Scale Diffusion: The City Never Sleeps. Neither Does the Data.
The best AI models are only as good as their data. We're building the machine that feeds itself.
The Problem
Training the next generation of AI video and autonomous driving models requires massive amounts of high-quality, paired data — frame sequences tied to human decisions, captured across diverse scenarios.
The current approaches to collecting this data are relics of an older era:
- Manual annotation is slow, expensive, and soul-crushingly boring. Labelers burn out in windowless towers, clicking boxes until their eyes blur. Quality drops. Costs scale linearly.
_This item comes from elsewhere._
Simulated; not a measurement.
{"series": "Loss of SMe from M(SMe)4 as a radical, in the gas", "what_changes": "the central atom, M", "about": "These values are gathered from the members' own records, and the series may have further members that aren't given here. A pair of members is compared in the methods that have both. The methods disagree on it if two put it in opposite orders, each by more than any stated margin, and it's otherwise too close to tell if one is within that margin. Signs are counted likewise. A percentage is null where the mean size is within the margin. Agreement between methods doesn't show that they're right.", "quantities": [{"quantity": "the reaction's enthalpy at 298 K, in kJ/mol", "methods_and_checks": [{"for": ["Ti(SMe)4", "Zr(SMe)4", "Hf(SMe)4", "V(SMe)4"], "about": "Single points, in Gaussian bases, on PBE0-D3(BJ) structures, with shared vibrational and spin–orbit terms. CCSD(T) is in a triple-zeta basis, with MP2's correction to quadruple zeta. A member may never have been made. The check that follows covers only the members that are marked as within it. On 30 measured transition metals' bond enthalpies (nearly all to F, Cl or methyl, and none of them to Zr or Hf), ωB97M-V is off by a mean of 18 kJ/mol (4.8%), and passes the marks that were set beforehand."}, {"for": ["Ge(SMe)4", "Sn(SMe)4"], "about": "Single points, in Gaussian bases, on PBE0-D3(BJ) structures, with shared vibrational and spin–orbit terms. CCSD(T) is in a triple-zeta basis, with MP2's correction to quadruple zeta. A member may never have been made. The check that follows covers only the members that are marked as within it. On 36 measured main-group bond enthalpies (nearly all to H, halogens or alkyls, and none of them to Ga or In), ωB97M-V is off by a mean of 10 kJ/mol (3.1%), and passes the marks that were set beforehand."}], "members": [{"member": "Ti(SMe)4", "note": "ωB97M-V's reaction energy is 35 kJ/mol below CCSD(T)'s 313 (both electronic), so the main value is unsure.", "ωB97M-V": 265.0, "PBE0-D3(BJ)": 282.7, "r²SCAN-D4": 304.1, "ωB97M(2)": 305.2, "CCSD(T)": 299.5}, {"member": "Zr(SMe)4", "ωB97M-V": 352.3, "PBE0-D3(BJ)": 351.6, "r²SCAN-D4": 347.8, "ωB97M(2)": 359.3, "CCSD(T)": 356.2}, {"member": "Hf(SMe)4", "ωB97M-V": 382.2, "PBE0-D3(BJ)": 377.7, "r²SCAN-D4": 372.8, "ωB97M(2)": 388.7, "CCSD(T)": 383.2}, {"member": "V(SMe)4", "note": "ωB97M-V's reaction energy is 38 kJ/mol below CCSD(T)'s 276 (both electronic), so the main value is unsure.", "ωB97M-V": 222.5, "PBE0-D3(BJ)": 247.6, "r²SCAN-D4": 278.5, "ωB97M(2)": 287.1, "CCSD(T)": 261.0}, {"member": "Ge(SMe)4", "ωB97M-V": 300.6, "PBE0-D3(BJ)": 294.3, "r²SCAN-D4": 282.4, "ωB97M(2)": 310.3, "CCSD(T)": 306.1}, {"member": "Sn(SMe)4", "ωB97M-V": 273.7, "PBE0-D3(BJ)": 264.7, "r²SCAN-D4": 252.9, "ωB97M(2)": 280.3, "CCSD(T)": 274.6}], "agreement": {"margin": 4.0, "all methods": {"on_each_member's_sign": {"agree": 6, "disagree": 0}, "on_each_pair's_order": {"agree": 11, "disagree": 3, "too_close_to_tell": 1}}, "PBE0-D3(BJ) against ωB97M-V": {"on_each_member's_sign": {"agree": 6, "disagree": 0}, "on_each_pair's_order": {"agree": 14, "disagree": 1}, "mean_difference": 3.72, "mean_absolute_difference_as_percent_of_the_mean_size": 3.5, "mean_absolute_difference_in_changes_between_members_as_percent_of_their_mean_size": 22.7}, "r²SCAN-D4 against ωB97M-V": {"on_each_member's_sign": {"agree": 6, "disagree": 0}, "on_each_pair's_order": {"agree": 11, "disagree": 3, "too_close_to_tell": 1}, "mean_difference": 7.03, "mean_absolute_difference_as_percent_of_the_mean_size": 8.2, "mean_absolute_difference_in_changes_between_members_as_percent_of_their_mean_size": 51.6}, "ωB97M(2) against ωB97M-V": {"on_each_member's_sign": {"agree": 6, "disagree": 0}, "on_each_pair's_order": {"agree": 13, "disagree": 2}, "mean_difference": 22.4, "mean_absolute_difference_as_percent_of_the_mean_size": 7.5, "mean_absolute_difference_in_changes_between_members_as_percent_of_their_mean_size": 36.2}, "CCSD(T) against ωB97M-V": {"on_each_member's_sign": {"agree": 6, "disagree": 0}, "on_each_pair's_order": {"agree": 14, "disagree": 1}, "mean_difference": 14.1, "mean_absolute_difference_as_percent_of_the_mean_size": 4.7, "mean_absolute_difference_in_changes_between_members_as_percent_of_their_mean_size": 26.7}}}, {"quantity": "the length of the bond that breaks, in Å", "methods_and_checks": ["Relaxed in PBE0-D3(BJ), in the DFT code. On 33 measured gas-phase bond lengths, PBE0-D3(BJ) is off by a mean of 0.009 Å (0.5%), and passes the marks that were set beforehand."], "members": [{"member": "Ti(SMe)4", "PBE0-D3(BJ)": 2.283}, {"member": "Zr(SMe)4", "PBE0-D3(BJ)": 2.428}, {"member": "Hf(SMe)4", "PBE0-D3(BJ)": 2.402}, {"member": "V(SMe)4", "PBE0-D3(BJ)": 2.202}, {"member": "Ge(SMe)4", "PBE0-D3(BJ)": 2.21}, {"member": "Sn(SMe)4", "PBE0-D3(BJ)": 2.393}]}]}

It's assembly-line work for the information age — humans as cogs in a data machine.
- Synthetic data from simulation engines looks sterile — too clean, too perfect, like a city with no people in it. Models trained on it struggle when they hit the chaos of real streets. The domain gap is a canyon.
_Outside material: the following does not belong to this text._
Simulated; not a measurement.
{"formula": "K3AuO", "space_group": "Pm-3m", "property": "surface energy and band edges", "of": {"face": "(1 0 0)", "termination": "half a plane of KAu, with K2O at 2.59 Å beneath it as cut"}, "method": {"name": "r²SCAN+rVV10 on a slab, with HSE06 for the band edges that are marked so", "program": "dft", "known_error": "In our tests on ten faces, ionisation energies were on average 0.4 eV off in HSE06 and 0.8 in r²SCAN, and up to 1.1 and 1.7 too low (MgO), and seven faces' affinities 0.3 and 0.4 eV off on average, and up to 0.9 and 1.2; the surface energy is untested."}, "notes": ["The cut leaves half of one plane on each side, and a face that ends in a whole plane can have very different values.", "The cut breaks 22.4 K–Au (3.66 Å) and 3.7 K–O (2.59 Å) bonds per nm², for the two new faces together.", "The slab is bare and stoichiometric. A learned potential (PET-OMat) chose its cut and starting positions, from which r²SCAN+rVV10 relaxed it, with its middle held. A reconstruction may have been missed.", "The values leave out spin–orbit coupling."], "caution": "The crystal's structure or ground state is in some doubt; see the notes after the results.", "values": {"surface_energy_J_per_m2": 0.42, "ionisation_energy_eV": 2.67, "electron_affinity_eV": 2.03, "ionisation_energy_hse06_eV": 3.19, "electron_affinity_hse06_eV": 1.74, "gap_at_face_eV": 0.64, "tensile_surface_stress_averaged_over_directions_N_per_m": 0.1, "outer_atoms_move_out_from_slab_middle_A": {"K": -0.04, "Au": -0.2}}, "structure": {"cell": {"a": 5.177}, "sites": [["K", "3c", 0, 0.5, 0.5], ["Au", "1a", 0, 0, 0], ["O", "1b", 0.5, 0.5, 0.5]], "relaxed_in": "r²SCAN+rVV10", "starting_structure": "a measured one from the Crystallography Open Database", "slab": {"atoms": 40, "thickness_A": 20.7, "surface_cell": {"a": 5.18, "b": 10.35, "gamma": 90.0}}}, "ground_state": {"method": "r²SCAN+rVV10", "program": "dft", "energy_above_hull_meV_per_atom": 31, "magnetic_order": "none"}, "notes_on_the_results": {"notes": ["Another cut of this face gives 0.33 J/m², as the mean of its two sides.", "The remaining notes are on the crystal's structure and ground state.", "Learned potentials relaxed some other structures of this formula and put them higher, and DFT didn't calculate them, so one may still be lower.", "In our tests on compounds of Rh, Ir, Pd, Pt or Au with oxygen or a halogen, so narrow a gap in r²SCAN+rVV10 was typically 45 to 65% narrower than HSE06's, which may itself be too wide."]}, "run_times": {"this_property": ["The learned potential PET-OMat, first guess at the structure, which DFT may not use (5 atoms): 11 s on 4 vCPUs (AMD EPYC).", "The learned potential PET-OMat, screening and relaxations of candidate slabs, 3 runs (at most 128 atoms): from 41 s (1 face) to 2.5 min (7 faces) on 16 vCPUs, summing to 5.4 min.", "r²SCAN+rVV10 single point, 12 runs: from 7 s (5 atoms, 252 k-points) to 57 s (30 atoms, 8 k-points, cell with vacuum) on 4 vCPUs, summing to 5.5 min.", "r²SCAN+rVV10 single point, 12 runs (cell with vacuum): from 16 s (20 atoms, 24 k-points) to 98 s (45 atoms, 55 k-points) on 16 vCPUs, summing to 8.6 min.", "r²SCAN+rVV10 relaxation in a fixed cell, 10 runs (cell with vacuum): from 12 s (15 atoms, 25 k-points, 4 steps) to 1.7 min (90 atoms, 6 k-points, 5 steps) on 16 vCPUs (AMD EPYC), summing to 7.9 min.", "r²SCAN+rVV10 single point with band energies, 5 runs (cell with vacuum): from 18 s (20 atoms, 36 k-points, bands at 17 k-points) to 3.1 min (90 atoms, 9 k-points, bands at 12 k-points) on 16 vCPUs (AMD EPYC), summing to 6.7 min.", "r²SCAN+rVV10 single point with band energies, 2 runs (5 atoms, bands at 1 k-point): 5 s (108 k-points) and 5 s (128 k-points) on 4 vCPUs (Intel Xeon).", "HSE06 single point with band energies (5 atoms, 108 k-points, bands at 1 k-point): 14 s on 16 vCPUs (AMD EPYC).", "HSE06 single point, 5 runs (cell with vacuum): from 31 s (15 atoms, 16 k-points) to 2.9 min (60 atoms, 4 k-points) on 16 vCPUs (AMD EPYC), summing to 8.0 min.", "Together these used 10 vCPU-hours.", "These runs were for 5 cuts of its faces together."]}}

- Dashcam scraping gives you millions of hours of empty highways stretching to vanishing points and almost nothing interesting — no near-misses at rain-slicked intersections, no complex merges, no edge cases where AI actually fails.
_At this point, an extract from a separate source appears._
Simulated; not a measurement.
{"formula": "C22H18F4I2N2S2", "space_group": "P-1", "property": "orbital make-up of the electronic states", "method": {"name": "r²SCAN+rVV10, with Löwdin's projections of the states", "program": "our DFT code", "known_error": "In our tests on 61 crystals, our DFT code and VASP agreed within 0.05 eV on a centre and 1 point on a share nine times in ten, but another choice of orbitals often changes a share by 10 to 60% of itself, and typically moves a centre by 0.1 eV, or by 0.3 for an early metal's d and 0.7 for a metal's p."}, "notes": ["Our DFT code projects the states on free atoms' orbitals, made orthogonal by Löwdin's method, and our own script averages over energy, so counts and shares are approximate.", "A shell's centre is the mean energy of the middle 80% of its filled states, over all its element's atoms, and its marks are the means around their 10% and 90% points. Its count includes its share of the bonds, so a formally empty shell has one too.", "Energies are from the valence-band top, and states are counted down to −12 eV. A shell may have gaps between its marks, so its centre is a mean and needn't be a level. Weight in a distant band can pull a mark far out, and the centre too.", "The shares of the highest filled and the lowest empty state are means over any states that are degenerate with them. Those within 0.3 eV can differ, since a flatter band nearby can outweigh that state.", "The rest of the states lies in shells that aren't named, such as most elements' outer s, or in no orbital, as between the atoms.", "These states are calculated without spin–orbit coupling, which would split I 5p.", "The remaining notes are on the crystal's structure and ground state.", "In a crystal of molecules, the gap in r²SCAN+rVV10 was typically 35 to 45% narrower than by G₀W₀ in our tests."], "caution": "Some of these results are doubtful; see the notes after them.", "structure": {"cell": {"a": 8.031, "b": 8.425, "c": 9.251, "alpha": 100.07, "beta": 92.2, "gamma": 111.11}, "sites": [["C", "2i", 0.0346, 0.4202, 0.207], ["C", "2i", 0.1359, 0.8308, 0.5999], ["C", "2i", 0.1454, 0.6024, 0.7396], ["C", "2i", 0.225, 0.7191, 0.6475], ["C", "2i", 0.2421, 0.5074, 0.7846], ["C", "2i", 0.3441, 0.974, 0.072], ["C", "2i", 0.3943, 0.7373, 0.6029], ["C", "2i", 0.4079, 0.5218, 0.737], ["C", "2i", 0.4139, 0.1157, 0.005], ["C", "2i", 0.4321, 0.8588, 0.0653], ["C", "2i", 0.4841, 0.6372, 0.6455], ["H", "2i", 0.0467, 0.4737, 0.1072], ["H", "2i", 0.0567, 0.2982, 0.1832], ["H", "2i", 0.0817, 0.3785, 0.5035], ["H", "2i", 0.0914, 0.1769, 0.5131], ["H", "2i", 0.1449, 0.5124, 0.2882], ["H", "2i", 0.1856, 0.4205, 0.859], ["H", "2i", 0.4547, 0.831, 0.5348], ["H", "2i", 0.3854, 0.3483, 0.3905], ["H", "2i", 0.4784, 0.4457, 0.774], ["N", "2i", 0.0268, 0.2476, 0.472], ["S", "2i", 0.2408, 0.0477, 0.6408], ["I", "2i", 0.1169, 0.9392, 0.1834], ["F", "2i", 0.334, 0.2301, 0.0064], ["F", "2i", 0.3698, 0.72, 0.1276]], "relaxed_in": "r²SCAN+rVV10", "starting_structure": "a measured one from the Crystallography Open Database"}, "values": {"filled_shells": {"C 2p": {"electrons_per_atom": 2.7, "centre_eV": -5.08, "lower_mark_eV": -9.7, "upper_mark_eV": -1.2}, "H 1s": {"electrons_per_atom": 0.6, "centre_eV": -5.87, "lower_mark_eV": -9.8, "upper_mark_eV": -3.1}, "N 2p": {"electrons_per_atom": 3.9, "centre_eV": -6.53, "lower_mark_eV": -10.1, "upper_mark_eV": -1.3}, "S 3p": {"electrons_per_atom": 4.3, "centre_eV": -1.46, "lower_mark_eV": -5.0, "upper_mark_eV": -0.1}, "I 5p": {"electrons_per_atom": 4.8, "centre_eV": -1.88, "lower_mark_eV": -4.9, "upper_mark_eV": -0.5}, "F 2p": {"electrons_per_atom": 5.2, "centre_eV": -6.46, "lower_mark_eV": -9.6, "upper_mark_eV": -3.7}}, "shares_within_0.3_eV_of_the_valence_band_top_percent": {"S 3p": 60, "C 2p": 19, "I 5p": 14, "N 2p": 2, "F 2p": 2, "H 1s": 1, "the rest": 2}, "shares_within_0.3_eV_of_the_conduction_band_bottom_percent": {"C 2p": 57, "N 2p": 13, "S 3p": 11, "I 5p": 5, "H 1s": 1, "F 2p": 1, "the rest": 11}, "shares_of_the_highest_filled_state_percent": {"S 3p": 34, "I 5p": 34, "C 2p": 25, "F 2p": 4, "N 2p": 2, "the rest": 1}, "shares_of_the_lowest_empty_state_percent": {"C 2p": 60, "S 3p": 12, "N 2p": 12, "I 5p": 5, "H 1s": 1, "F 2p": 1, "the rest": 10}}, "ground_state": {"method": "r²SCAN+rVV10", "program": "our DFT code", "energy_above_hull_meV_per_atom": 266, "magnetic_order": "none"}, "notes_on_the_results": {"notes": ["What a shell has below the lowest energy that is counted, as in the 2s bands of N, O and F, is left out, so its count can be short. That limit may run through a band here, so the marks and centres of N 2p may depend on it.", "The remaining notes are on the crystal's structure and ground state.", "Its volume ends 8% smaller than in the measured structure from which it began. The calculation leaves out thermal and zero-point expansion."]}, "run_times": {"this_property": ["Our DFT code, r²SCAN+rVV10 single point with density of states (50 atoms, 48 k-points, 384-point k-mesh for the density of states): 1.8 min on 16 vCPUs (AMD EPYC)."]}}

- Fleet data from megacorps like Waymo and Tesla is locked in corporate vaults, inaccessible to the broader research community. The data exists behind reinforced walls. You just can't touch it.
The result? AI models that cruise perfectly on empty highways and seize up at their first crowded intersection.
The fundamental bottleneck isn't compute. It isn't model architecture. It's data — specifically, diverse urban scenario data with paired human inputs that captures the long tail of real-world driving through dense, living cities.
We need a way to generate high-quality training data at scale, across thousands of edge cases, with real human decision-making attached to every frame.
But nobody wants to sit in a labeling tower for $12/hour clicking bounding boxes under humming fluorescents.
So we asked: what if the workers didn't know they were working?
The Solution
Scale Diffusion transforms AI training data collection into something people actually want to do. Users navigate a towering 3D metropolis rendered in Three.js, threading through complex traffic scenarios while watching their world transform in real-time through AI diffusion models — and every frame pair, every input they generate, feeds the machine. Connect a Solana wallet, and the machine pays you back.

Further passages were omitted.